RIAs that are registered with the secretary of state or similar office (not with the SEC) must file beneficial ownership information unless they are also registered as insurance producers, broker–dealers, or are a subsidiary of an exempt company.7 At this point, sole proprietors, general partnerships, and trusts are exempt since they are not created through a state’s registration process. (Note the caveat above about the potential for individuals involved in trusts and estates to qualify as beneficial owners if the trust or estate indirectly controls at least 25 percent of a reporting company.)

The rules around the types of entities that need to register and who qualifies as a beneficial owner are intentionally broad and the penalties are deliberately punitive. For this reason, clients who don’t clearly fall into one of the 23 exempt categories would be better off filing as opposed to trying to justify an exemption.

Client Privacy 

LLCs have long been the corporate structure of choice for business owners who value anonymity. Any clients in this situation should be aware that beneficial ownership information will not be accessible to the public, but will be available to federal agencies including the U.S. Treasury Department; state, local, and tribal law enforcement with a court order; and financial institutions for due diligence with an entity’s consent. Foreign governments will not have direct access to beneficial ownership information, but can request it through an intermediary U.S. federal agency for investigations and issues relating to national security and/or law enforcement.

Conclusion

The new BOI rule presents an opportunity for advisers to offer their small business clients real help with a pressing matter—one that could have serious consequences for those who miss the deadline. Advisers who move now to make clients aware of what’s required will become a valuable resource. Use this opportunity to go deeper in your client relationships.
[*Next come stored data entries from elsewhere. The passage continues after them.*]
Machine-learning estimates, not calculations

{"compound": "Pm-3m CuAu3(110) on Cmcm Sr2Ta2O7(010)", "method": "ML-predicted r²SCAN+rVV10", "remark": "this method failed a lab check: work of separation", "work of separation [J/m^2]": 1.02}
{"compound": "BaSnO₃ (110)/Co₃O₄ (100) interface", "method": "ML-predicted r²SCAN+rVV10", "work of separation [J/m^2]": 1.8}
{"compound": "Au (100)/Na (100) interface", "method": "ML-predicted r²SCAN+rVV10", "work of separation [J/m^2]": 1.71}
{"compound": "Pnma Ru2Si(100) on Pmmn TaNi3(001)", "method": "ML-predicted r²SCAN+rVV10", "work of separation [J/m^2]": 4.91}
{"compound": "Pm-3m RuAl(110) on Fm-3m K2Pt(110)", "method": "ML-predicted r²SCAN+rVV10", "remark": "this method failed a lab check: work of separation", "work of separation [J/m^2]": 1.68}
{"compound": "V₃S (100)/TiS₃ (101̄) interface", "method": "ML-predicted r²SCAN+rVV10", "remark": "this method failed a lab check: work of separation", "work of separation [J/m^2]": 2.8}
{"compound": "R-3m PdCoO2(01-12) on Cmc21 Ag2GeS3(110)", "method": "ML-predicted r²SCAN+rVV10", "remark": "this method failed a lab check: work of separation", "work of separation [J/m^2]": 1.12}
{"compound": "Fm-3m SrCl2(110) on Im-3 IrAs3(110)", "method": "ML-predicted r²SCAN+rVV10", "work of separation [J/m^2]": 0.62}
{"compound": "Pnma SnS(100) on R-3m RbTbS2(10-14)", "method": "ML-predicted r²SCAN+rVV10", "work of separation [J/m^2]": 0.5}
{"compound": "NbP (001)/NbGa₃ (112) interface", "method": "ML-predicted r²SCAN+rVV10", "work of separation [J/m^2]": 4.09}
{"compound": "YGe (111)/TiAl₃ (101) interface", "method": "ML-predicted r²SCAN+rVV10", "work of separation [J/m^2]": 2.31}
{"compound": "Pnma ThS2(100) on I4/mcm SrS2(112)", "method": "ML-predicted r²SCAN+rVV10", "work of separation [J/m^2]": 0.51}
{"compound": "CaO (100)/KI (100) interface", "method": "ML-predicted r²SCAN+rVV10", "work of separation [J/m^2]": 0.28}
{"compound": "P63/mmc Hf(0001) on Pna21 CdP2(100)", "method": "ML-predicted r²SCAN+rVV10", "remark": "this method failed a lab check: work of separation", "work of separation [J/m^2]": 2.19}
{"compound": "Nb₃Si (100)/Fe₂B (101) interface", "method": "ML-predicted r²SCAN+rVV10", "work of separation [J/m^2]": 4.24}
{"compound": "Zr (101̄0)/Ba₂PCl (0001) interface", "method": "ML-predicted r²SCAN+rVV10", "remark": "this method failed a lab check: work of separation", "work of separation [J/m^2]": 0.9}
{"compound": "Pd₃B (001)/La₂Hf₂O₇ (110) interface", "method": "ML-predicted r²SCAN+rVV10", "remark": "this method failed a lab check: work of separation", "work of separation [J/m^2]": 1.11}
{"compound": "P6/mmm ScB2(11-20) on R-3c LaCuO3(01-12)", "method": "ML-predicted r²SCAN+rVV10", "work of separation [J/m^2]": 6.47}
{"compound": "Cmc21 MoP2(010) on Cmcm LaRh(010)", "method": "ML-predicted r²SCAN+rVV10", "work of separation [J/m^2]": 2.37}
{"compound": "MgGeAs₂ (001)/ZnTe (100) interface", "method": "ML-predicted r²SCAN+rVV10", "work of separation [J/m^2]": 1.37}
{"compound": "Au (100)/BaPbO₃ (121) interface", "method": "ML-predicted r²SCAN+rVV10", "remark": "this method failed a lab check: work of separation", "work of separation [J/m^2]": 1.32}
{"compound": "R-3m KLuS2(0001) on Pmn21 Cu2HgSiSe4(010)", "method": "ML-predicted r²SCAN+rVV10", "work of separation [J/m^2]": 0.38}
{"compound": "P42/mnm CoGa3(100) on Pnma TiB(001)", "method": "ML-predicted r²SCAN+rVV10", "work of separation [J/m^2]": 3.95}
{"compound": "TiB (101)/Pr₂O₂Se (011̄1) interface", "method": "ML-predicted r²SCAN+rVV10", "remark": "this method failed a lab check: work of separation", "work of separation [J/m^2]": 2.07}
Estimates for ideal, clean interfaces

With surrogate r²SCAN+rVV10, we obtain for R-3c Al2O3(01-12) on P63/mmc Na3Sb(10-10) an ideal work of separation (W_sep) of 0.71 J/m2.
With surrogate r²SCAN+rVV10, we obtain for rhombohedral CuAlO2(01-12)/cubic Cu3TaSe4(100) an ideal work of separation (W_sep) of 0.58 J/m2.
Calculations on monoclinic MoO2(100)/cubic Co2MnGa(110) with surrogate r²SCAN+rVV10 yield an ideal work of separation (W_sep) of 2.02 J/m2.
Calculations on the SiO2(001) (α-cristobalite structure)/La(001) interface with surrogate r²SCAN+rVV10 (remark: this method failed a lab check: a work of adhesion's change between two substrates) yield a separation work of 2.93 J/m2.
With surrogate r²SCAN+rVV10, we obtain for P63/mcm Ti5Si3(10-10) on I-42d CuGaS2(110) (remark: this method failed a lab check: work of separation) an ideal work of separation (W_sep) of 2.8 J/m2.
With surrogate r²SCAN+rVV10, we obtain for cubic Laves phase MgCu2(111)/rhombohedral SnSb2Te4(0001) (remark: this method failed a lab check: work of separation) an ideal work of separation (W_sep) of 1.17 J/m2.
With surrogate r²SCAN+rVV10, we obtain for Ag(111) on SrMoO4(001) (scheelite structure) (remark: this method failed a lab check: a work of adhesion's change between two substrates) a separation work of 0.49 J/m2.
With surrogate r²SCAN+rVV10, we obtain for cubic Nb3Ge(111)/hexagonal Dy(0001) an ideal work of separation (W_sep) of 3.15 J/m2.
With surrogate r²SCAN+rVV10, we obtain for Pm-3m MgAu(100) on Cmce Ga(111) an ideal work of separation (W_sep) of 1.81 J/m2.
With surrogate r²SCAN+rVV10, we obtain for monoclinic Al2O3(100)/cubic ZrOS(100) an ideal work of separation (W_sep) of 1.32 J/m2.
With surrogate r²SCAN+rVV10, we obtain for NaCl-type HgPo(110)/cubic TaIr3(110) an ideal work of separation (W_sep) of 2.96 J/m2.
With surrogate r²SCAN+rVV10, we obtain for cubic ZrRh3(111)/rhombohedral SnSb2Te4(0001) (remark: this method failed a lab check: work of separation) an ideal work of separation (W_sep) of 2.21 J/m2.
Calculations on rhombohedral As(0001)/hexagonal TaSi2(10-10) with surrogate r²SCAN+rVV10 yield an ideal work of separation (W_sep) of 1.46 J/m2.
With surrogate r²SCAN+rVV10, we obtain for tetragonal ZrSiS(001)/cubic TaN(100) an ideal work of separation (W_sep) of 1.33 J/m2.
With surrogate r²SCAN+rVV10, we obtain for monoclinic NbAs2(001)/tetragonal SnO2(100) (remark: this method failed a lab check: work of separation) an ideal work of separation (W_sep) of 2.82 J/m2.
Calculations on R-3c Ni3C(10-14) on P63/mcm Sc5Si3(10-10) with surrogate r²SCAN+rVV10 yield an ideal work of separation (W_sep) of 4.34 J/m2.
Estimates for ideal, clean interfaces

Crystal & Theory & Work of separation [J/m²] \\
\hline
Pm-3m PaIr3(110) on Cmcm ScGe2(010) & surrogate r²SCAN+rVV10 & 4.74 \\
Surrogate-model predictions

surrogate HSE06 predicts that one N atom in place of a host As atom in the first coordination shell of Mg substituting for Al in zinc-blende AlAs has a binding energy with pair and constituents neutral of 0.71 eV.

Calculated results with some random noise added

We ran approximate HSE06 on C on O's site next to Li on Ga's site in β-Ga2O3 (remark: C_O–Li_Ga(-1) has rearranged away from the named sites) and found that its transition level above valence band (+2/-1) is 4.06 eV. We ran approximate HSE06 on a complex of Ge substituting for La and a vacant La site in hexagonal La2O3 (remark: the host may rearrange around Ge_La–v_La(-4); Ge_La–v_La(-4) may not be converged; some electrons of Ge_La–v_La(-6) may be the host's own; Ge_La–v_La(-6) may not be converged; Ge_La–v_La can rearrange into a lower defect; the host may rearrange around Ge_La–v_La(-6)) and found that its -4/-6 ionization level above the VBM is 4.78 eV. We ran approximate HSE06 on a nearest-neighbor pair of a zinc atom occupying a gallium site and zinc at a gallium site in InGaZnO4 (P2/m) (an ordered alloy) and found that its ε(-1/-2) − E_V is 0.65 eV. When the Mg-on-Al substitution and F substituting for O on neighbouring sites in α-Al2O3 is calculated with approximate HSE06, the +1/0 charge-state transition energy above the VBM is -0.08 eV. When Mg substituting for Hf directly beside the La-on-Hf substitution in polar orthorhombic HfO2 is calculated with approximate HSE06 (remark: the host may rearrange around La_Hf–Mg_Hf(+1)), the +1/0 level, VBM-referenced is 0.89 eV. We ran approximate HSE06 on a complex of Ge at an Al site and Mg replacing an Al atom in wurtzite AlN (P63mc) and found that its (0/-2) level measured from the valence band maximum is 4.76 eV. When As on N's site next to Cd on Ga's site in wurtzite GaN (P63mc) is calculated with approximate HSE06 (remark: As_N–Cd_Ga(+3) can rearrange into a lower defect; As_N–Cd_Ga can rearrange into a lower defect), the transition level above valence band (+3/+1) is 0.34 eV. When a F atom at an interstitial site beside a La atom occupying a Zr site in monoclinic ZrO2 (P21/c) is calculated with approximate HSE06 (remark: the host may rearrange around La_Zr–F_i(0)), the 0/-2 thermodynamic level (from VBM) is 1.58 eV.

Do they have friends, family members, or colleagues who need to hear about the new BOI rule? It won’t be hard to prove you’re just the right person to help with that. 

Financial advisers should consult with their compliance departments and/or legal counsel before providing specific advice to clients regarding reporting requirements. This article is for general educational purposes only and does not constitute legal, tax, or compliance advice. 

Endnotes

  1. U.S. Chamber of Commerce. n.d. “Small Business Data Center.” Accessed June 26, 2024. www.uschamber.com/small-business/small-business-data-center.
  2. Federal Bureau of Investigation. n.d. “Combating the Growing Money Laundering Threat.” FBI News. Accessed June 26, 2024. www.fbi.gov/news/stories/combating-the-growing-money-laundering-threat.
  3. Tax Justice Network. n.d. “Financial Secrecy Index.” Accessed June 26, 2024. https://fsi.taxjustice.net/.
  4. Original penalty of $500 per day, adjusted for inflation as of April 18, 2024. Financial Crimes Enforcement Network. n.d. “Beneficial Ownership Information Frequently Asked Questions.” Accessed June 26, 2024. www.fincen.gov/boi-faqs#K_2.
  5. Financial Crimes Enforcement Network. n.d. “Beneficial Ownership Information Frequently Asked Questions.” Accessed June 26, 2024. https://www.fincen.gov/boi-faqs#D_1.
  6. Financial Crimes Enforcement Network. n.d. “Small Entity Compliance Guide.” www.fincen.gov/boi/small-entity-compliance-guide.
  7. Kitces, Michael. n.d. “FinCEN’s Beneficial Ownership Information Reporting Requirements Under the Corporate Transparency Act.” Kitces.com. Accessed June 26, 2024. www.kitces.com/blog/financial-crimes-enforcement-network-fincen-beneficial-ownership-information-boi-reporting-corporate-transparency-act/.